The law of supply and demand cannot be revoked. But it is being amended slightly, and we’re all paying the price. In this case, for sugar.
Last year produced a bumper crop of sugar beets, which are refined (as their name would suggest) into sugar. Meanwhile, Americans have been using less sugar over the years. Supply up, demand down, sugar prices for users should be falling.
Not so fast.
The Wall Street Journal reports that the Agriculture Department may buy some 400,000 tons of sugar to prevent processors from defaulting on $862 million in loans. These loan guarantees keep prices artificially high for consumers, who are already paying far more than they need to for sugar.
This isn’t simply bad fiscal policy; it’s costing Americans jobs. “For each one sugar growing and harvesting job saved through high U.S. sugar prices, nearly three confectionery manufacturing jobs are lost,” the Commerce Department reports.
And the federal loan guarantees are just one leg of the stool. There are two other government policies aimed at propping up prices: subsidies and tariffs aimed at protecting domestic sugar producers. Because of federal policy, in many years Americans paid more than twice as much for sugar as people in the rest of the world.
And the problem is only getting worse. Heritage’s Diane Katz writes that “the 2008 farm bill authorized the government to purchase ‘excess’ sugar imports that otherwise would dilute the market share of domestic suppliers.

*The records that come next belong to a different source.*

As2 Cr1 K1 O7 (#2) | r2SCAN+U shifted to the HSE06 gap | photon energy at which the direct absorption coefficient reaches 1 μm⁻¹: 5.02 eV | computed absorption onset relative to the band gap: 0.14 eV | photon energy at which the direct absorption coefficient reaches 10 μm⁻¹: 6.25 eV | direct absorption coefficient at 589 nm: 0.00 per μm | η$_{max}$ of an ideal 0.5 μm thick solar cell (direct transitions only): 0.0 %
Mg1 Pt6 Ti5 (#71) | r2SCAN meta-GGA | average Bader charge of Mg: 1.61 e | average Bader charge of Ti: 1.42 e | average Bader charge of Pt: -1.45 e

Computed values

We ran transition-state theory on PBEsol with r²SCAN+rVV10's prefactor on an isolated Ni adatom on Cu(111) (remark: the same calculation in r2SCAN+rVV10 missed its lab check on barriers; only a scale, as the barrier is under 3 kT) and found that its rate per path of hopping in the easiest direction (25 °C) is 3.1e+11 s⁻¹, its rate per path of hopping in the easiest direction (100 °C) is 4.5e+11 s⁻¹, its rate per path of hopping in the easiest direction (250 °C) is 7.1e+11 s⁻¹ and its rate per path of hopping in the easiest direction (400 °C) is 9.1e+11 s⁻¹.
When a single Cu adatom on the Ta(110) surface whose outermost layer is one-quarter Ag is calculated with transition-state theory on RPBE with r²SCAN+rVV10's prefactor (remark: not checked against measurements; the added element's arrangement is assumed), the rate per path of hopping in the easiest direction (25 °C) is 140 s⁻¹, the rate per path of hopping in the easiest direction (100 °C) is 15000 s⁻¹, the rate per path of hopping in the easiest direction (250 °C) is 3.1e+06 s⁻¹ and the rate per path of hopping in the easiest direction (400 °C) is 6e+07 s⁻¹.
When a single Co adatom on the Ru(0001) surface whose outermost layer is one-quarter Ni is calculated with transition-state theory on PBEsol with r²SCAN+rVV10's prefactor (remark: not checked against measurements; the added element's arrangement is assumed), the rate per path of hopping in the easiest direction (25 °C) is 7800 s⁻¹, the rate per path of hopping in the easiest direction (100 °C) is 410000 s⁻¹, the rate per path of hopping in the easiest direction (250 °C) is 3.8e+07 s⁻¹ and the rate per path of hopping in the easiest direction (400 °C) is 4.7e+08 s⁻¹.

The ‘excess’ imports are sold—at a loss—to ethanol producers.”
Sugar users are suffering the most. The National Confectioners Association says sugar subsidies cost consumers $3.5 billion last year alone.
It’s a well-refined form of cronyism: a handful of companies using the power of the federal government to limit competition and drive up profits. A sweet deal for them, perhaps, but an expensive problem for the rest of us.